CAMP AMACHE
Prowers County, Colorado
State Historical Fund Project # - 2003-02-035
On February 19, 1942, President Roosevelt signed Executive
Order 9066, authorizing the creation of the War Relocation Authority.
Camp Amache was on of ten relocation camps built to house Japanese
American evacuees. Construction began in July/August and evacuees
began to arrive right away, and by October of 1942 there were a
total of 6785 evacuees at the camp. The peak population was 7318
in February of 1943 making it the 10th largest city in Colorado at that
time.
In 2003 a State Historical Fund grant was awarded to the Town of
Granada to survey the site and create a historical site management
plan. The survey revealed many left-behind details that tell us
about life at Amache. As a way of bringing aspects of Japanese American
culture to the camp, internees constructed a variety of landscape
features, such as ornamental gardens, complete with koi ponds in
some cases. One pond was excavated by high school students from
the nearby town of Granada under the supervision of history teacher
John Hopper.
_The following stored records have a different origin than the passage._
DFT results

- Ga6AlP5As2 (Cm), Vac_{P}⁰ (site 5 of 5), 42-atom host supercell, chemical potentials taken from the elemental phases: DFT (LDA) (remark: doubtful: it includes the strain energy of another functional's geometry) energy of formation 4.00 eV
- HfWMo2Si8 (Cmmm), neutral Si vacancy (next to 4 Mo, 5 Si and 1 W), 24-atom cell, from the pure elements: DFT (PBEsol) energy of formation 3.20 eV
- HfSn2PtS8 (P3m1), neutral Sn-on-S antisite (site 7 of 8), 36-atom cell, from the pure elements: SevenNet-l3i5 (machine-learned potential) (remark: doubtful: it includes the strain energy of another functional's geometry) energy of formation 1.16 eV
- Tl6SI4 (P4/mnc), Vac_{I}⁰, 44-atom host supercell, chemical potentials taken from the elemental phases: DFT (r2SCAN) (remark: doubtful: a missing or small moment may come from starting with too little spin, or none) energy of formation 3.03 eV
- CuZnCr4S8 (I-4m2), neutral S-on-Cr antisite, 28-atom cell, from the pure elements: BLYP (remark: doubtful: it includes the strain energy of another functional's geometry) energy of formation 3.93 eV
- Ag3GeS4 (Pmn2_1), Vac_{Ge}⁰, 32-atom host supercell, chemical potentials taken from the elemental phases: r2SCAN+D3(BJ)-ATM (remark: doubtful: it includes the strain energy of another functional's geometry) energy of formation 2.00 eV
- MgInAl (I4mm), Mg_{Al}⁰, 27-atom host supercell, chemical potentials taken from the elemental phases: DFT (LDA) (remark: doubtful: it includes the strain energy of another functional's geometry) energy of formation -0.32 eV
- Y6As2Sb3Bi (P-1), Vac_{Y}⁰ (next to 2 As, 1 Bi and 3 Sb), 36-atom host supercell, chemical potentials taken from the elemental phases: DFT (LDA) (remark: doubtful: it includes the strain energy of another functional's geometry) energy of formation 5.25 eV
- MgIn2VO6 (R3), Mg_{In}⁰ (site 2 of 2), 40-atom host supercell, chemical potentials taken from the elemental phases: DFT (PBEsol) energy of formation -2.70 eV
- Y3Se2 (R-3m), Vac_{Y}⁰ (3-fold site), 35-atom cell, Y-rich growth conditions: DFT (PBEsol) energy of formation 2.09 eV
- SrHfPd2 (P4/mmm), Vac_{Pd}⁰, 32-atom host supercell, chemical potentials taken from the elemental phases: PET-OMAD-S (machine-learned potential) energy of formation 2.06 eV
- zincblende BePo (F-43m), H_{i}⁰, 32-atom cell, Be-rich growth conditions: DFT (PBEsol) energy of formation 2.15 eV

DFT results

r2SCAN+rVV10 run on SbSe2 (C2/m) finished: pressure derivative of the band gap = -93.8 meV/GPa, theoretical bandgap volume deformation potential αV = 2.24 eV, theoretical aV (lowest direct gap) = 2.27 eV, incompressibility K = 23.9 GPa
r²SCAN run on Ba3MgSi2O8 (P-3, no. 147) finished: pressure derivative of the band gap = 31.3 meV/GPa, theoretical bandgap volume deformation potential αV = -3.15 eV, theoretical aV (lowest direct gap) = -3.04 eV, incompressibility K = 101 GPa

Simulation summary

compound; system; method; remark; result
gas-phase reaction ScCl3(PMe3) → ScCl3 + PMe3; -; a collision-limit estimate on ωB97M(2)//PBE0-D3(BJ); not checked against measurements; "log10 of an upper bound on the high-pressure rate constant in s⁻¹ (200 °C) 1.2; log10 of an upper bound on the high-pressure rate constant in s⁻¹ (300 °C) 4.2; log10 of an upper bound on the high-pressure rate constant in s⁻¹ (400 °C) 6.3"
gas-phase reaction SnMe3(OSiH3) → SnMe3 + OSiH3; -; a collision-limit estimate on ωB97M-V//PBE0-D3(BJ); not checked against measurements; "log10 of an upper bound on the high-pressure rate constant in s⁻¹ (200 °C) -28.9; log10 of an upper bound on the high-pressure rate constant in s⁻¹ (300 °C) -20.6; log10 of an upper bound on the high-pressure rate constant in s⁻¹ (400 °C) -14.8"
the gas-phase reaction Cu(OtBu) → Cu + OtBu; -; a collision-limit estimate on PBE0-D3(BJ); not checked against measurements; "log10 of an upper bound on the high-pressure rate constant in s⁻¹ (200 °C) -9.7; log10 of an upper bound on the high-pressure rate constant in s⁻¹ (300 °C) -5.1; log10 of an upper bound on the high-pressure rate constant in s⁻¹ (400 °C) -1.9"
gas-phase reaction Zr(OMe)3(OiPr) → Zr(OMe)3 + OiPr; -; a collision-limit estimate on PBE0-D3(BJ); not checked against measurements; "log10 of an upper bound on the high-pressure rate constant in s⁻¹ (200 °C) -30.7; log10 of an upper bound on the high-pressure rate constant in s⁻¹ (300 °C) -21.8; log10 of an upper bound on the high-pressure rate constant in s⁻¹ (400 °C) -15.5"
the gas-phase reaction PbH2 → PbH + H; -; a collision-limit estimate on ωB97M(2)//PBE0-D3(BJ); "not checked against measurements; spin-orbit coupling is treated only roughly"; "log10 of an upper bound on the high-pressure rate constant in s⁻¹ (200 °C) -7.2; log10 of an upper bound on the high-pressure rate constant in s⁻¹ (300 °C) -3.2; log10 of an upper bound on the high-pressure rate constant in s⁻¹ (400 °C) -0.4"
gas-phase reaction Sn(SiCl3)Cl3 → SnCl3 + SiCl3; -; a collision-limit estimate on ωB97M-V//PBE0-D3(BJ); not checked against measurements; "log10 of an upper bound on the high-pressure rate constant in s⁻¹ (200 °C) -8.5; log10 of an upper bound on the high-pressure rate constant in s⁻¹ (300 °C) -3.5; log10 of an upper bound on the high-pressure rate constant in s⁻¹ (400 °C) -0.1"
gas-phase reaction GeCl3(OEt) → GeCl2(OEt) + Cl; -; a collision-limit estimate on r2SCAN-D4//PBE0-D3(BJ); not checked against measurements; "log10 of an upper bound on the high-pressure rate constant in s⁻¹ (200 °C) -23.1; log10 of an upper bound on the high-pressure rate constant in s⁻¹ (300 °C) -16.1; log10 of an upper bound on the high-pressure rate constant in s⁻¹ (400 °C) -11.1"
gas-phase reaction WCl5(py) → WCl5 + pyridine; py: pyridine; a collision-limit estimate on ωB97M-V//PBE0-D3(BJ); "not checked against measurements; spin-orbit coupling is treated only roughly"; "log10 of an upper bound on the high-pressure rate constant in s⁻¹ (200 °C) 5.2; log10 of an upper bound on the high-pressure rate constant in s⁻¹ (300 °C) 7.5; log10 of an upper bound on the high-pressure rate constant in s⁻¹ (400 °C) 9.1"
gas-phase reaction [AgI]2 → 2 AgI; -; a collision-limit estimate on CCSD(T)//PBE0-D3(BJ); not checked against measurements; "log10 of an upper bound on the high-pressure rate constant in s⁻¹ (200 °C) -4.4; log10 of an upper bound on the high-pressure rate constant in s⁻¹ (300 °C) -0.6; log10 of an upper bound on the high-pressure rate constant in s⁻¹ (400 °C) 2.0"
gas-phase reaction [Sn(OEt)2]2 → 2 Sn(OEt)2; -; a collision-limit estimate on CCSD(T)//PBE0-D3(BJ); not checked against measurements; "log10 of an upper bound on the high-pressure rate constant in s⁻¹ (200 °C) 0.6; log10 of an upper bound on the high-pressure rate constant in s⁻¹ (300 °C) 4.0; log10 of an upper bound on the high-pressure rate constant in s⁻¹ (400 °C) 6.3"
the gas-phase reaction BMe2(dmp) → BMe2 + dmp; dmp: 3-dimethylaminopropyl; a collision-limit estimate on ωB97M-V//PBE0-D3(BJ); not checked against measurements; "log10 of an upper bound on the high-pressure rate constant in s⁻¹ (200 °C) -31.4; log10 of an upper bound on the high-pressure rate constant in s⁻¹ (300 °C) -21.9; log10 of an upper bound on the high-pressure rate constant in s⁻¹ (400 °C) -15.3"
gas-phase reaction TiCl3(hfac) → TiCl3 + hfac; hfac: hexafluoroacetylacetonato; a collision-limit estimate on ωB97M(2)//PBE0-D3(BJ); not checked against measurements; "log10 of an upper bound on the high-pressure rate constant in s⁻¹ (200 °C) -20.1; log10 of an upper bound on the high-pressure rate constant in s⁻¹ (300 °C) -12.9; log10 of an upper bound on the high-pressure rate constant in s⁻¹ (400 °C) -7.9"
gas-phase reaction AlMe → Al + Me; -; a collision-limit estimate on PBE0-D3(BJ); not checked against measurements; "log10 of an upper bound on the high-pressure rate constant in s⁻¹ (200 °C) -15.8; log10 of an upper bound on the high-pressure rate constant in s⁻¹ (300 °C) -10.2; log10 of an upper bound on the high-pressure rate constant in s⁻¹ (400 °C) -6.3"
gas-phase reaction AlCpCl2 → AlCl2 + Cp; -; a collision-limit estimate on ωB97M-V//PBE0-D3(BJ); not checked against measurements; "log10 of an upper bound on the high-pressure rate constant in s⁻¹ (200 °C) -18.7; log10 of an upper bound on the high-pressure rate constant in s⁻¹ (300 °C) -12.1; log10 of an upper bound on the high-pressure rate constant in s⁻¹ (400 °C) -7.4"
gas-phase reaction SiCp(OMe)3 → Si(OMe)3 + Cp; -; a collision-limit estimate on ωB97M(2)//PBE0-D3(BJ); not checked against measurements; "log10 of an upper bound on the high-pressure rate constant in s⁻¹ (200 °C) -17.4; log10 of an upper bound on the high-pressure rate constant in s⁻¹ (300 °C) -10.9; log10 of an upper bound on the high-pressure rate constant in s⁻¹ (400 °C) -6.3"
the gas-phase reaction MoF5(NiPr2) → MoF5 + NiPr2; -; a collision-limit estimate on PBE0-D3(BJ); not checked against measurements; "log10 of an upper bound on the high-pressure rate constant in s⁻¹ (200 °C) 0.7; log10 of an upper bound on the high-pressure rate constant in s⁻¹ (300 °C) 4.2; log10 of an upper bound on the high-pressure rate constant in s⁻¹ (400 °C) 6.6"
gas-phase reaction SiCl3Br → SiCl3 + Br; -; a collision-limit estimate on ωB97M(2)//PBE0-D3(BJ); not checked against measurements; "log10 of an upper bound on the high-pressure rate constant in s⁻¹ (200 °C) -25.5; log10 of an upper bound on the high-pressure rate constant in s⁻¹ (300 °C) -18.1; log10 of an upper bound on the high-pressure rate constant in s⁻¹ (400 °C) -12.9"
gas-phase reaction TiBr → Ti + Br; -; a collision-limit estimate on PBE0-D3(BJ); "not checked against measurements; a ground state's spin is unsure"; "log10 of an upper bound on the high-pressure rate constant in s⁻¹ (200 °C) -29.1; log10 of an upper bound on the high-pressure rate constant in s⁻¹ (300 °C) -21.5; log10 of an upper bound on the high-pressure rate constant in s⁻¹ (400 °C) -16.1"
gas-phase reaction WCl4(OH)2 → WCl4(OH) + OH; -; a collision-limit estimate on ωB97M(2)//PBE0-D3(BJ); not checked against measurements; "log10 of an upper bound on the high-pressure rate constant in s⁻¹ (200 °C) -13.5; log10 of an upper bound on the high-pressure rate constant in s⁻¹ (300 °C) -7.9; log10 of an upper bound on the high-pressure rate constant in s⁻¹ (400 °C) -4.0"
gas-phase reaction Ru(PhEt)(tBu-dad) → Ru(PhEt) + tBu-dad; PhEt: ethylbenzene, tBu-dad: 1,4-di-tert-butyl-1,4-diazabutadiene; a collision-limit estimate on r2SCAN-D4//PBE0-D3(BJ); "not checked against measurements; the functionals disagree widely; the program warned about an electronic state"; "log10 of an upper bound on the high-pressure rate constant in s⁻¹ (200 °C) -18.0; log10 of an upper bound on the high-pressure rate constant in s⁻¹ (300 °C) -11.1; log10 of an upper bound on the high-pressure rate constant in s⁻¹ (400 °C) -6.2"
gas-phase reaction SiCl(OiPr)3 → Si(OiPr)3 + Cl; -; a collision-limit estimate on ωB97M(2)//PBE0-D3(BJ); not checked against measurements; "log10 of an upper bound on the high-pressure rate constant in s⁻¹ (200 °C) -38.4; log10 of an upper bound on the high-pressure rate constant in s⁻¹ (300 °C) -28.6; log10 of an upper bound on the high-pressure rate constant in s⁻¹ (400 °C) -21.8"
the gas-phase reaction W(CO)5(NH3) → W(CO)5 + NH3; -; a collision-limit estimate on PBE0-D3(BJ); not checked against measurements; "log10 of an upper bound on the high-pressure rate constant in s⁻¹ (200 °C) 2.3; log10 of an upper bound on the high-pressure rate constant in s⁻¹ (300 °C) 5.0; log10 of an upper bound on the high-pressure rate constant in s⁻¹ (400 °C) 6.8"
gas-phase reaction NHBr2 → NBr2 + H; -; a collision-limit estimate on r2SCAN-D4//PBE0-D3(BJ); not checked against measurements; "log10 of an upper bound on the high-pressure rate constant in s⁻¹ (200 °C) -18.7; log10 of an upper bound on the high-pressure rate constant in s⁻¹ (300 °C) -12.5; log10 of an upper bound on the high-pressure rate constant in s⁻¹ (400 °C) -8.2"
the gas-phase reaction SiH3(StBu) → SiH3 + StBu; -; a collision-limit estimate on r2SCAN-D4//PBE0-D3(BJ); not checked against measurements; "log10 of an upper bound on the high-pressure rate constant in s⁻¹ (200 °C) -18.6; log10 of an upper bound on the high-pressure rate constant in s⁻¹ (300 °C) -12.2; log10 of an upper bound on the high-pressure rate constant in s⁻¹ (400 °C) -7.7"
gas-phase reaction Mo(vtms)(CO)5 → Mo(CO)5 + SiMe3(vinyl); vtms: vinyltrimethylsilane; a collision-limit estimate on CCSD(T)//PBE0-D3(BJ); not checked against measurements; "log10 of an upper bound on the high-pressure rate constant in s⁻¹ (200 °C) 5.2; log10 of an upper bound on the high-pressure rate constant in s⁻¹ (300 °C) 7.7; log10 of an upper bound on the high-pressure rate constant in s⁻¹ (400 °C) 9.5"
gas-phase reaction Zr(NMe2)3(acac) → Zr(NMe2)2(acac) + NMe2; acac: acetylacetonato; a collision-limit estimate on ωB97M(2)//PBE0-D3(BJ); not checked against measurements; "log10 of an upper bound on the high-pressure rate constant in s⁻¹ (200 °C) -14.5; log10 of an upper bound on the high-pressure rate constant in s⁻¹ (300 °C) -8.4; log10 of an upper bound on the high-pressure rate constant in s⁻¹ (400 °C) -4.2"
gas-phase reaction GaEt3(PH3) → GaEt3 + PH3; -; a collision-limit estimate on ωB97M(2)//PBE0-D3(BJ); "not checked against measurements; at the collision or kT/h limit"; log10 of an upper bound on the high-pressure rate constant in s⁻¹ (200 °C) 13.0
the gas-phase reaction [ZnClI]2 → 2 ZnClI; -; a collision-limit estimate on ωB97M-V//PBE0-D3(BJ); not checked against measurements; "log10 of an upper bound on the high-pressure rate constant in s⁻¹ (200 °C) 7.5; log10 of an upper bound on the high-pressure rate constant in s⁻¹ (300 °C) 9.2; log10 of an upper bound on the high-pressure rate constant in s⁻¹ (400 °C) 10.4"
the gas-phase reaction [Ca(NH2)2]2 → 2 Ca(NH2)2; -; a collision-limit estimate on ωB97M(2)//PBE0-D3(BJ); not checked against measurements; "log10 of an upper bound on the high-pressure rate constant in s⁻¹ (200 °C) -13.2; log10 of an upper bound on the high-pressure rate constant in s⁻¹ (300 °C) -7.5; log10 of an upper bound on the high-pressure rate constant in s⁻¹ (400 °C) -3.4"
gas-phase reaction NbEtCl4 → NbCl4 + Et; -; a collision-limit estimate on r2SCAN-D4//PBE0-D3(BJ); not checked against measurements; "log10 of an upper bound on the high-pressure rate constant in s⁻¹ (200 °C) 3.4; log10 of an upper bound on the high-pressure rate constant in s⁻¹ (300 °C) 6.2; log10 of an upper bound on the high-pressure rate constant in s⁻¹ (400 °C) 8.1"
gas-phase reaction Ru(PhEt)(C4H6) → Ru(C4H6) + PhEt; C4H6: butadiene, PhEt: ethylbenzene; a collision-limit estimate on r2SCAN-D4//PBE0-D3(BJ); not checked against measurements; "log10 of an upper bound on the high-pressure rate constant in s⁻¹ (200 °C) -14.0; log10 of an upper bound on the high-pressure rate constant in s⁻¹ (300 °C) -8.1; log10 of an upper bound on the high-pressure rate constant in s⁻¹ (400 °C) -3.9"
the gas-phase reaction Ru(vtms)(CO)4 → Ru(vtms)(CO)3 + CO; vtms: vinyltrimethylsilane; a collision-limit estimate on CCSD(T)//PBE0-D3(BJ); not checked against measurements; "log10 of an upper bound on the high-pressure rate constant in s⁻¹ (200 °C) 4.6; log10 of an upper bound on the high-pressure rate constant in s⁻¹ (300 °C) 6.8; log10 of an upper bound on the high-pressure rate constant in s⁻¹ (400 °C) 8.4"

The camp trash dump was found to contain thousands
of one-gallon tin cans that were likely soy sauce as well as a number
of one-gallon jugs of sake. Officially, the sake was not supposed
to be at the camp, but according to folklore a local Granada merchant
kept a good supply moving through the back door of his establishment.
While most of the buildings are now gone, and those that are left
are scattered across the plains of Colorado, Camp Amache still retains
much of the sense of place it possessed when so many thousands of
American citizens were imprisoned there. Internee Henry H. Okubo
years later would say that at Camp Amache “there was the feeling
of a fine line between hope and despair”.